Nervous flyers will not enjoy the first half hour of “Flight,” the new film from “Castaway” director Robert Zemeckis and star Denzel Washington. If the nervous nellies can make it through the highflying plane crash that serves as the catalyst for the personal story of a troubled pilot (Washington), however, they are in a more earthbound tale of excess and expectation.
When we first meet Whip (Washington) it’s 7:14 in the am and he is hours away from piloting short haul flight Southjet 227 from Orlando to Atlanta. He’s also simultaneously arguing with his ex-wife on the phone, drinking beer, snorting cocaine and watching his girlfriend, a flight attendant get dressed after a wild night in a generic hotel room.
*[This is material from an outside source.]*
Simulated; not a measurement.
{"formula": "Mn4SnO8", "space_group": "C2/m", "property": "effective masses", "method": {"name": "r²SCAN+U without spin–orbit coupling or phonons, as the bare bands' conductivity masses, averaged over each edge's carriers at 300 K", "program": "The DFT code and BoltzTraP2 26.3.1"}, "notes": ["A carrier's mass is the harmonic mean over directions.", "The distance to the next band is the least at one k-point, among the states within 0.1 eV of the edge.", "The masses are averaged over magnetic domains.", "The moments are held in their order, which a real crystal may have lost at 300 K. Another order, even of nearly the same energy, can halve or double a heavy mass.", "These masses can depend strongly on the U, and with the same U two codes differed by a quarter in one of our tests. Real carriers in such a crystal may hop as small polarons, which are left out.", "Coordinates of k are in the reciprocal axes of the conventional cell.", "The remaining notes are on the crystal's structure and ground state.", "In our tests on oxides, the gap in r²SCAN with a U missed measured ones by 0.5 eV on average, and was about as often too wide as too narrow.", "r²SCAN+U can choose the wrong magnetic order, or give one to a crystal that really has none."], "caution": "Some of these results are doubtful; see the notes after them.", "values": {"electron_mass_mₑ": 2.3, "electron_masses_by_direction_mₑ": {"along b": 1.0, "at 18° from [101]": 3.3, "at 14° from [10−1]": 24}, "electron_density_of_states_mass_mₑ": 3.3, "effective_density_of_conduction_states_at_300_K_per_cm3": 1.5e+20, "conduction_bottom_at": "zone-boundary point k = (0.5, 0.5, 0)", "distance_to_the_next_conduction_band_of_its_spin_eV": 0.92, "hole_mass_mₑ": 3.8, "hole_masses_by_direction_mₑ": {"along b": 2.8, "at 10° from the normal to the ab plane": 3.4, "at 10° from a": 7.9}, "hole_density_of_states_mass_mₑ": 4.3, "effective_density_of_valence_states_at_300_K_per_cm3": 2.3e+20, "valence_top_at": "zone-boundary point k = (0.5, 0.5, 0)", "distance_to_the_next_valence_band_of_its_spin_eV": 0.26}, "structure": {"cell": {"a": 10.165, "b": 5.627, "c": 5.558, "beta": 91.45}, "sites": [["Mn", "4g", 0, 0.2591, 0], ["Mn", "4i", 0.283, 0, 0.443], ["Sn", "2c", 0, 0, 0.5], ["O", "4i", -0.0836, 0, 0.1664], ["O", "4i", 0.5901, 0, 0.84], ["O", "8j", 0.1425, 0.233, 0.3773]], "relaxed_in": "r²SCAN+U (U = 1.7 eV on Mn)", "starting_structure": "a calculated one from the Alexandria database"}, "ground_state": {"method": "r²SCAN+U", "program": "dft", "energy_above_hull_meV_per_atom": 92, "magnetic_order": "antiferromagnetic"}, "notes_on_the_results": {"notes": ["The gap of these bands, 1.63 eV, is well under HSE06's, 3.04, but HSE06 can overstate the gaps of such compounds, so either may be the nearer.", "The remaining notes are on the crystal's structure and ground state.", "The crystal's relaxation moved far from the starting structure.", "In its magnetic order, a distortion strains the crystal by up to 0.2%, which is averaged out in the structure that is given."], "on_the_method": {"known_error": "We have no test on magnets or on bands as narrow as its holes', whose masses depend strongly on the functional and the U, and whose real carriers often hop as small polarons."}}, "run_times": {"this_property": ["r²SCAN+U single point with band energies, 5 runs (13 atoms, 288 k-points, spin-polarised): from 41 s (bands at 261 k-points) to 60 s (bands at 320 k-points) on 16 vCPUs (AMD EPYC), summing to 4.2 min.", "BoltzTraP2, band interpolation and Boltzmann transport (13 atoms, 8 bands, 692 irreducible k-points): 13 s on 4 vCPUs (AMD EPYC).", "Together these used 68 vCPU-minutes."]}}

Hours later he’s behind the wheel of a jet, piloting it and the 102 on-board souls. After successfully navigating around a patch of brutal turbulence a mechanical malfunction threatens to down the plane. It is Whit’s expertise, and the audacious move of inverting the plane so it can glide to relative safety, that saves 96 of the 102 passengers and crew.
Hailed as a hero at first, soon his unsavory personal habits bring him under suspicion. Was it a malfunction of a mechanical or personal nature that brought the plane down?
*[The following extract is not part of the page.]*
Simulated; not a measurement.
{"formula": "BaSn2Sb2", "space_group": "R-3m", "property": "Mössbauer parameters", "of": {"nucleus": "119Sn"}, "method": {"name": "r²SCAN+rVV10", "program": "dft", "known_error": "In our tests its isomer shifts missed 27 measured ones by 0.12 mm/s on average, and its splittings were typically a quarter off, and too large for tin(II)."}, "notes": ["The parameters are for atoms at rest. Velocities are for the γ ray of 23.87 keV. The splitting has the sign of eQVzz, for the excited level's tabulated quadrupole moment Q of −132 mb (Stone, IAEA, INDC(NDS)-0833, 2021).", "The isomer shift is against CaSnO₃ or SnO₂, from the density at the nucleus by a straight line that is fitted to the measured shifts of 27 sites. How well it ranks similar crystals hasn't been tested.", "Spin–orbit coupling is left out, which can move the gradients at and beside Sn and Sb. In our tests it moved some heavy elements' by next to nothing, and Bi's in Bi₂Se₃ by over half."], "caution": "The crystal's structure or ground state is in some doubt; see the notes after the results.", "values": {"sites": {"Sn": {"isomer_shift_mm_per_s": 2.82, "quadrupole_splitting_mm_per_s": 0.31, "Vzz_1e21_V_per_m2": -3.74, "asymmetry": 0, "Vzz_axis": "along c"}}}, "structure": {"cell": {"a": 4.543, "c": 28.49}, "sites": [["Ba", "3a", 0, 0, 0], ["Sn", "6c", 0, 0, 0.204], ["Sb", "6c", 0, 0, 0.4131]], "relaxed_in": "r²SCAN+rVV10", "starting_structure": "a calculated one from the Alexandria database"}, "ground_state": {"method": "r²SCAN+rVV10", "program": "dft", "energy_above_hull_meV_per_atom": 2, "magnetic_order": "none"}, "notes_on_the_results": {"notes": ["By Löwdin's projections, Sn's valence shell holds 1.67 s and 2.25 p electrons, of which the p orbital along the axis of Vzz holds 0.80 electrons, and the two across it 0.73 each on average. These counts move charge from anions to cations, so they compare only between sites with like neighbours, and to about 0.03 electron. In our tests an imbalance of under 0.2 electron followed the gradient poorly. In a few test crystals an s electron was worth about +3.6 mm/s of shift, and a p electron −0.4.", "The remaining notes are on the crystal's structure and ground state.", "The ground state's bands, in r²SCAN+rVV10, touch or overlap only slightly, and that functional can close a real gap."]}, "run_times": {"this_property": ["r²SCAN+rVV10 single point with electric field gradients, 2 runs (5 atoms): 8 s (1,323 k-points) and 12 s (2,700 k-points) on 16 vCPUs (AMD EPYC).", "r²SCAN+rVV10 single point (5 atoms, 578 k-points): 19 s on 4 vCPUs (AMD EPYC).", "Together these used 6.6 vCPU-minutes."]}}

Is there another a-list leading man who explores the dark sides of their characters as often as Washington? Will Smith and Tom Cruise will occasionally let the heroic side of their on-screen personas take a back seat, but Washington revels in mucking around in the mud. From “Training Day” to “American Gangster” and “Safe House” he crafts complex characters you wouldn’t want to sit next to on the bus.
Whit is a different take on this theme, however. This time around the anti-hero is functional in day-to-day life despite his predilection for wine, woman and cocaine. He’s charming one minute, enraged the next and passed out on the floor the minute after that.
Denzel manages to subtly capture the ego and hubris that allows Whit to present a sober face to the public, even though the film’s visual language is frequently not as refined. A close-up of Washington’s hand grasping a mini bottle of vodka and the accompanying swoosh sound looks like something that should be in a commercial not in a film about the effects of alcoholism.
“Flight” is a quiet movie about troubled people, acts of god, ethical questions about accepting responsibility and the callousness of business in the wake of tragedy. It’s about a lot of things, many of which Zemeckis simply flits around before moving on, but at its core is Washington, who despite an unnecessary redemptive ending, effectively brings us into the messy world of addiction.